Listen: Bandcamp | Spotify Buy: iTunes

Also released at the beginning of the month was The Legend of Heroes: Trails of Cold Steel II, the eagerly-anticipated (by me) follow-up to last year’s Trails of Cold Steel, which deftly lifted some of the best bits of Persona, Suikoden, and Grandia to create a really lovely JRPG cocktail. I’m still making my way through the second entry, but I’ve been sampling the soundtrack in full ever since I discovered that it–like just about the entire works of the Falcom Sound Team–is available on Spotify. Some of the soundtrack is pretty standard JRPG fare–unremarkable town themes and low-key dungeon tunes–but Falcom has a knack for superb, energetic battle themes with guitars and electric strings.
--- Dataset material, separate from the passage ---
HSE06+D3 predicts that Bi2OS2 (space group P4/nmm) (+2% biaxial strain in the (001) plane) (remark: without LO-TO splitting) has a highest phonon wavenumber at q = 0 (without LO–TO splitting) of 483 1/cm. HSE06 hybrid DFT gives SnSTe (space group C2/m) (+1.6% biaxial strain in the (100) plane) a theoretical band gap of 0.00 eV. DFT (PBEsol) predicts that Cu2SiO3 (space group Cmc21) has an atomic volume of 13.0 Å³ per atom. HISS gives Al2InBAs4 (space group P3m1) a theoretical minimum direct energy gap of 0.327 eV. GLLB-SC gives Pt2Ti2GeSi (space group R3m) (under uniaxial strain of -0.75% in the [0001] direction) a theoretical minimum direct energy gap of 1.818 eV. HSE06 hybrid DFT gives Li3Fr2Cl5 (space group C2/m) an atomic volume of 28.2 Å³ per atom. HSE06 hybrid DFT gives Ta2O5 (space group Cmmm) a formation enthalpy of -2.94 eV atom⁻¹. When Ta2O5 (phase not stated) is measured, the formation enthalpy is -2060 kJ/mol. PET-OMAD-S (machine-learned potential) predicts that ordered AlP0.6As0.4 (space group Imm2) (external pressure of 2 GPa) has an atomic volume of 20.9 Å³ per atom. DFT-LDA gives A15 SnZr3 (space group Pm-3n) a density of states N(E) averaged over approximately E_F ± 0.4 eV of 1.245 states/eV per atom. DFT (PBEsol) predicts that AlAg3Sr2 (space group Cm) (using the Sr2Zn3Al cell parameters) has a bulk resistivity at room temperature of 34.9 uOhm cm. BLYP predicts that MoBr3 (space group R-3c) (remark: not the ground state; doubtful: a missing or small moment may come from starting with too little spin, or none) has a net magnetization of 0.00 Bohr magnetons per atom. r2SCAN meta-GGA gives SnZn2La2 (space group Immm) a formation enthalpy of -0.53 eV atom⁻¹.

JRPG battle themes aren’t just up my alley, they pretty much are my alley, so of course I’ve had this one stuck in my head for something like eight months:

Listen: YouTube | Spotify Buy: Amazon | iTunes

I haven’t been properly caught up on the series in almost ten years, but the latest Ace Attorney game made its way stateside this month. Phoenix Wright: Ace Attorney — Spirit of Justice is the latest outing for the eponymous lawyer and his zany crew of litigious misfits, and according to our own Steven Strom, it might be among the best the series has to offer. Phoenix Wright’s soundtrack, by series regular Noriyuki Iwadare (who I will always love for his work on the Lunar games), is full of memorable melodies that help to define its cast of larger-than-life characters. Almost all of the returning cast have revamped versions of their themes (check out those of Phoenix, Maya, and Edgeworth), but listen to the theme of Khura’in to really get a sense for the extra weight Iwadare throws behind this latest score:

Listen: YouTube Buy: CDJapan

Halcyon 6: Starbase Commander was released this month as well, a sci-fi strategy/RPG hybrid by developer Massive Damage, Inc. Zam’s Rowan Kaiser thought that it was pretty solid with the exception of some issues with pacing, and I’ll echo his praise of the soundtrack, which is an excellent combination of orchestra and chiptune. The score, by Steve London, often has a driving urgency but still is able to maintain an earnestness which befits the game’s somewhat cutesy visual aesthetic. You should give it a listen; it’s excellent writing music.

Listen: Spotify Buy: iTunes | Steam (DLC)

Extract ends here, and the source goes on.